The ancient csestriim are back to finish their purge of humanity; armies march against the capital; leaches, solitary beings who draw power from the natural world to fuel their extraordinary abilities, maneuver on all sides to affect the outcome of the war; and capricious gods walk the earth in human guise with agendas of their own.

But the three imperial siblings at the heart of it all–Valyn, Adare, and Kaden–come to understand that even if they survive the holocaust unleashed on their world, there may be no reconciling their conflicting visions of the future.

My thoughts

The Last Mortal Bond is one hell of an ending and easily my favorite book in the series. I’ve been a huge fan of The Chronicles of the Unhewn Throne right from the start, but it only got better with each book up to this amazing finale, that still has me reeling, trying to cope with all the feels.
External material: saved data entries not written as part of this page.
Relaxed structures: Ba2SrCaS4

The amount of Se in Ba2SrCaS4 was varied, by putting it in place of one S atom (next to 3 Ba, 2 Ca and 1 Sr) in cells of 32, 16 and 8 atoms. In each cell the atoms and the lattice relaxed.

Ba2SrCaS4 (P2/m), relaxed in HSEsol (VASP):
{"group": "P2/m", "cell": {"a": 7.437, "b": 4.295, "c": 7.467, "beta": 109.39}, "sites": [["Ba", "1a", 0, 0, 0], ["Ba", "1e", 0.5, 0.5, 0], ["Ca", "1g", 0.5, 0, 0.5], ["S", "2m", 0.2497, 0, 0.732], ["S", "2n", 0.2624, 0.5, 0.2713], ["Sr", "1f", 0, 0.5, 0.5]]}

Se substituting for S (next to 3 Ba, 2 Ca and 1 Sr) in Ba2SrCaS4 (P2/m), 6.25% Se, relaxed in HSE06 (our DFT code):
32
Lattice="5.0201 0 7.1277 -7.5322 8.6939 0.0023 -7.5322 -8.6939 0.0023" pbc="T T T"
Ba -11.305 -2.164 0.009
Ba -3.773 -2.183 0.007
Ba -7.526 0.003 0.011
Ba -7.526 4.344 0.011
Se -6.233 -6.52 1.945
S -2.544 -4.342 1.914
S -6.237 -2.166 1.936
S -10.076 -0.005 1.916
S -2.561 -0.004 1.908
S -6.237 2.173 1.935
S -2.561 4.351 1.908
S -6.237 6.513 1.936
Ca -5.001 -4.299 3.59
Sr -8.782 -2.182 3.564
Sr -1.25 -2.165 3.561
Ca -5.028 0.001 3.557
Sr -8.792 2.173 3.57
Sr -1.301 2.173 3.588
Ca -5.028 4.346 3.557
Ca -5.001 8.646 3.59
S -3.801 -6.52 5.203
S -7.495 -4.34 5.232
S -3.81 -2.152 5.193
S -7.492 -0.002 5.216
S 0.038 -0.007 5.23
S -3.806 2.173 5.194
S -7.492 4.349 5.216
S -3.81 6.498 5.193
Ba -2.53 -4.318 7.101
Ba -6.243 2.173 7.101
Ba 1.259 2.173 7.123
Ba -2.53 8.665 7.101

Se substituting for S (next to 3 Ba, 2 Ca and 1 Sr) in Ba2SrCaS4 (P2/m), 6.25% Se, relaxed in PBEsol (our DFT code):
32
Lattice="4.9608 0 7.0464 -7.4432 8.5922 0.0023 -7.4432 -8.5922 0.0023" pbc="T T T"
Ba -3.728 -2.157 0.006
Ba -11.171 -2.139 0.008
Ba -7.437 0.003 0.011
Ba -7.437 4.293 0.011
Se -6.158 -6.444 1.926
S -2.517 -4.292 1.895
S -6.162 -2.14 1.918
S -9.96 -0.005 1.897
S -2.532 -0.003 1.889
S -6.161 2.148 1.917
S -2.532 4.299 1.889
S -6.162 6.437 1.918
Ca -4.942 -4.249 3.55
Sr -8.679 -2.156 3.523
Sr -1.235 -2.14 3.521
Ca -4.968 0.002 3.517
Sr -8.688 2.148 3.53
Sr -1.285 2.148 3.547
Ca -4.968 4.294 3.517
Ca -4.942 8.545 3.55
S -3.759 -6.444 5.139
S -3.767 -2.123 5.13
S -3.763 2.148 5.131
S -3.767 6.419 5.13
S -7.403 -4.29 5.169
S -7.402 -0.002 5.155
S 0.04 -0.006 5.167
S -7.402 4.298 5.155
Ba -2.501 -4.266 7.02
Ba -6.169 2.148 7.02
Ba 1.244 2.148 7.042
Ba -2.501 8.562 7.02

Se substituting for S (next to 3 Ba, 2 Ca and 1 Sr) in Ba2SrCaS4 (P2/m), 6.25% Se, relaxed in r2SCAN (our DFT code):
32
Lattice="5.0264 0 7.145 -7.5414 8.7047 0.0022 -7.5414 -8.7047 0.0022" pbc="T T T"
Ba -11.318 -2.167 0.008
Ba -3.777 -2.185 0.006
Ba -7.536 0.003 0.011
Ba -7.536 4.349 0.011
S -2.549 -4.347 1.924
S -6.243 -2.168 1.948
S -10.091 -0.005 1.926
S -2.565 -0.004 1.919
S -6.242 2.176 1.947
S -2.565 4.356 1.919
S -6.243 6.521 1.948
Se -6.239 -6.529 1.954
Ca -5.007 -4.306 3.598
Sr -8.793 -2.184 3.572
Sr -1.251 -2.168 3.57
Ca -5.033 0.002 3.566
Sr -8.802 2.176 3.579
Sr -1.301 2.176 3.596
Ca -5.033 4.351 3.566
Ca -5.007 8.658 3.598
S -3.807 -6.529 5.208
S -7.501 -4.346 5.239
S -3.817 -2.154 5.198
S -7.499 -0.002 5.223
S 0.04 -0.006 5.237
S -3.812 2.176 5.2
S -7.499 4.354 5.223
S -3.817 6.506 5.198
Ba -2.533 -4.323 7.119
Ba -6.251 2.176 7.118
Ba 1.26 2.176 7.141
Ba -2.533 8.676 7.119

Se substituting for S (next to 3 Ba, 2 Ca and 1 Sr) in Ba2SrCaS4 (P2/m), 6.25% Se, relaxed in HSEsol (VASP):
32
Lattice="4.9689 0 7.0617 -7.4545 8.6012 0.0017 -7.4545 -8.6012 0.0017" pbc="T T T"
Ba -3.733 -2.159 0.006
Ba -11.188 -2.141 0.008
Ba -7.449 0.003 0.01
Ba -7.449 4.297 0.01
Se -6.168 -6.451 1.925
S -2.519 -4.296 1.896
S -6.173 -2.143 1.918
S -9.973 -0.005 1.897
S -2.534 -0.003 1.89
S -6.172 2.15 1.917
S -2.534 4.304 1.89
S -6.173 6.443 1.918
Sr -8.691 -2.158 3.53
Sr -1.237 -2.142 3.528
Ca -4.975 0.002 3.524
Sr -8.701 2.15 3.536
Ca -4.975 4.299 3.524
Ca -4.949 -4.255 3.556
Sr -1.285 2.15 3.554
Ca -4.949 8.556 3.556
S -3.771 -2.126 5.144
S -3.767 2.15 5.145
S -3.771 6.427 5.144
S -3.763 -6.451 5.153
S -7.416 -4.295 5.183
S -7.414 -0.002 5.168
S 0.039 -0.006 5.181
S -7.414 4.302 5.168
Ba -2.504 -4.271 7.035
Ba -6.178 2.15 7.035
Ba -2.504 8.572 7.035
Ba 1.246 2.15 7.058

Se substituting for S (next to 3 Ba, 2 Ca and 1 Sr) in Ba2SrCaS4 (P2/m), 12.5% Se, relaxed in HSE06 (our DFT code):
16
Lattice="-7.5523 4.3564 0.0048 7.5523 4.3564 -0.0048 2.5211 -4.3564 -7.147" pbc="T T T"
S -0.038 0 -5.231
Se -3.729 2.178 -5.196
S 3.819 2.178 -5.21
S -0.038 4.357 -5.231
Ca 5.053 0.034 -3.561
Sr 1.26 2.178 -3.572
Sr 8.778 2.178 -3.561
Ca 5.053 4.322 -3.561
S 6.25 2.178 -1.954
S 2.557 0.001 -1.91
S -1.293 2.178 -1.928
S 2.557 4.355 -1.91
Ba -3.776 2.178 0.001
Ba 3.803 2.178 -0.027
Ba 7.54 4.338 -0.025
Ba -0.012 4.375 -0.02

Se substituting for S (next to 3 Ba, 2 Ca and 1 Sr) in Ba2SrCaS4 (P2/m), 12.5% Se, relaxed in PBEsol (our DFT code):
16
Lattice="-7.4625 4.3052 0.0047 7.4625 4.3052 -0.0047 2.4911 -4.3052 -7.0646" pbc="T T T"
S -0.039 0 -5.168
S -0.039 4.305 -5.168
Se -3.682 2.153 -5.133
S 3.775 2.153 -5.146
Ca 4.993 0.034 -3.519
Sr 1.245 2.153 -3.531
Sr 8.673 2.153 -3.52
Ca 4.993 4.271 -3.519
S 2.528 0.001 -1.891
S -1.28 2.153 -1.91
S 6.175 2.153 -1.936
S 2.528 4.304 -1.891
Ba -3.731 2.153 0.001
Ba 3.76 2.153 -0.027
Ba -0.013 4.325 -0.02
Ba 7.45 4.286 -0.025

Se substituting for S (next to 3 Ba, 2 Ca and 1 Sr) in Ba2SrCaS4 (P2/m), 12.5% Se, relaxed in r2SCAN (our DFT code):
16
Lattice="-7.5604 4.3612 0.0045 7.5604 4.3612 -0.0045 2.5235 -4.3612 -7.1629" pbc="T T T"
S -0.04 0 -5.237
Se -3.731 2.181 -5.203
S 3.824 2.181 -5.214
S -0.04 4.361 -5.237
Ca 5.058 0.033 -3.569
Sr 1.261 2.181 -3.579
Sr 8.788 2.181 -3.569
Ca 5.058 4.328 -3.569
S 6.255 2.181 -1.966
S 2.561 0.001 -1.92
S -1.297 2.181 -1.94
S 2.561 4.36 -1.92
Ba -3.78 2.181 0.002
Ba 3.808 2.181 -0.026
Ba 7.548 4.342 -0.024
Ba -0.013 4.38 -0.02

Se substituting for S (next to 3 Ba, 2 Ca and 1 Sr) in Ba2SrCaS4 (P2/m), 12.5% Se, relaxed in HSEsol (VASP):
16
Lattice="-7.4768 4.3127 0.0046 7.4768 4.3127 -0.0046 2.4958 -4.3127 -7.0768" pbc="T T T"
S -0.038 0 -5.18
S 3.78 2.156 -5.158
S -0.038 4.313 -5.18
Se -3.691 2.156 -5.145
Ca 5.002 0.032 -3.526
Sr 1.247 2.156 -3.537
Sr 8.691 2.156 -3.526
Ca 5.002 4.28 -3.526
S 2.532 0.001 -1.891
S -1.281 2.156 -1.911
S 6.188 2.156 -1.935
S 2.532 4.312 -1.891
Ba -3.738 2.156 0.002
Ba 3.766 2.156 -0.026
Ba -0.012 4.332 -0.02
Ba 7.464 4.294 -0.024

Se substituting for S (next to 3 Ba, 2 Ca and 1 Sr) in Ba2SrCaS4 (P2/m), 25% Se, relaxed in HSE06 (our DFT code):
8
Lattice="0 -4.3735 0 -7.5931 0 0.009 2.5386 0 -7.1815" pbc="T T T"
S -0.033 0 -5.256
Se -3.748 -2.187 -5.22
Sr 1.234 -2.187 -3.573
Ca -2.49 0 -3.554
S -1.304 -2.187 -1.95
S -5.027 0 -1.904
Ba -3.77 -2.187 -0.021
Ba -0.024 0 -0.04

Se substituting for S (next to 3 Ba, 2 Ca and 1 Sr) in Ba2SrCaS4 (P2/m), 25% Se, relaxed in PBEsol (our DFT code):
8
Lattice="0 -4.3218 0 -7.5019 0 0.0085 2.5078 0 -7.0974" pbc="T T T"
Se -3.701 -2.161 -5.156
S -0.035 0 -5.191
Sr 1.219 -2.161 -3.53
Ca -2.461 0 -3.511
S -1.291 -2.161 -1.931
S -4.964 0 -1.885
Ba -3.724 -2.161 -0.021
Ba -0.025 0 -0.04

Se substituting for S (next to 3 Ba, 2 Ca and 1 Sr) in Ba2SrCaS4 (P2/m), 25% Se, relaxed in r2SCAN (our DFT code):
8
Lattice="0 -4.3782 0 -7.6003 0 0.0086 2.5407 0 -7.1963" pbc="T T T"
S -0.036 0 -5.26
Se -3.75 -2.189 -5.225
Sr 1.236 -2.189 -3.58
Ca -2.494 0 -3.563
S -1.307 -2.189 -1.961
S -5.029 0 -1.914
Ba -3.774 -2.189 -0.02
Ba -0.025 0 -0.04

Se substituting for S (next to 3 Ba, 2 Ca and 1 Sr) in Ba2SrCaS4 (P2/m), 25% Se, relaxed in HSEsol (VASP):
8
Lattice="0 -4.3297 0 -7.5147 0 0.009 2.5126 0 -7.1096" pbc="T T T"
Se -3.709 -2.165 -5.168
S -0.033 0 -5.204
Sr 1.222 -2.165 -3.537
Ca -2.466 0 -3.518
S -1.291 -2.165 -1.931
S -4.973 0 -1.885
Ba -3.731 -2.165 -0.02
Ba -0.025 0 -0.04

One of the reasons (and the most crucial one) why I love this series so much are the characters. Brian Staveley knows how to write not only fleshed out characters that couldn’t feel more real, but also how to let them grow and change. The character growth you see in this series is phenomenal. I’ve rarely seen characters changing and being changed by different events in such drastic ways while staying true to who they are but also becoming more. The Last Mortal Bond took my favorite characters to places I didn’t see coming and it was fascinating to watch what they would make of those.

The Chronicles of the Unhewn Throne has some of my all-time favorite characters, which isn’t a feat, considering how this series doesn’t have a single character that I didn’t find fascinating. This series excels at showing that everyone can be strong and that strength comes in many different ways. I loved that all these characters make such a mixed group of strength, that some are physically strong and good at fighting, while others are great at scheming and making political decisions, and none of those gender-specific but mixed as well. This series features many great female characters and from different age groups at that, which I couldn’t be more excited about, while also being quite diverse in general, specifically regarding race/skin color. The Last Mortal Bond and the whole series in general is a prime example of how you should write characters in fantasy and outshines many other fantasy books I’ve read before.  

It’s not just the characters themselves but also their interactions that I love a lot, especially the siblings dynamics in The Last Mortal Bond. These siblings are what drew me to the series in the first place and seeing how their relationships changed from being kids to adults but also from book one to the third and last had me filled with feels for their tragic situation. It was both interesting and sad to see family not trust each other and even purposefully work against each other. 

Brian Staveley doesn’t just know how to write great characters though, but a damn fine story too. With so many parties from different sides with different agendas, and an overall situation that seems utterly hopeless, I had absolutely no idea where and how this would end. From start to finish, I was at the edge of my seat, hoping it won’t just end with every single character being dead, leading to me being deeply impressed by the actual ending, unable to cope with all the feels, and not wanting it to be over.

With The Last Mortal Bond, one of my favorite series came to an end and while I couldn’t be more sad about this trilogy being over, I also couldn’t be more happy about how good it was. Brian Staveley’s books get better and better, leading up to this epic conclusion filled with an exciting plot that keeps you guessing, and diverse and fully fleshed out characters who have come so far since book one.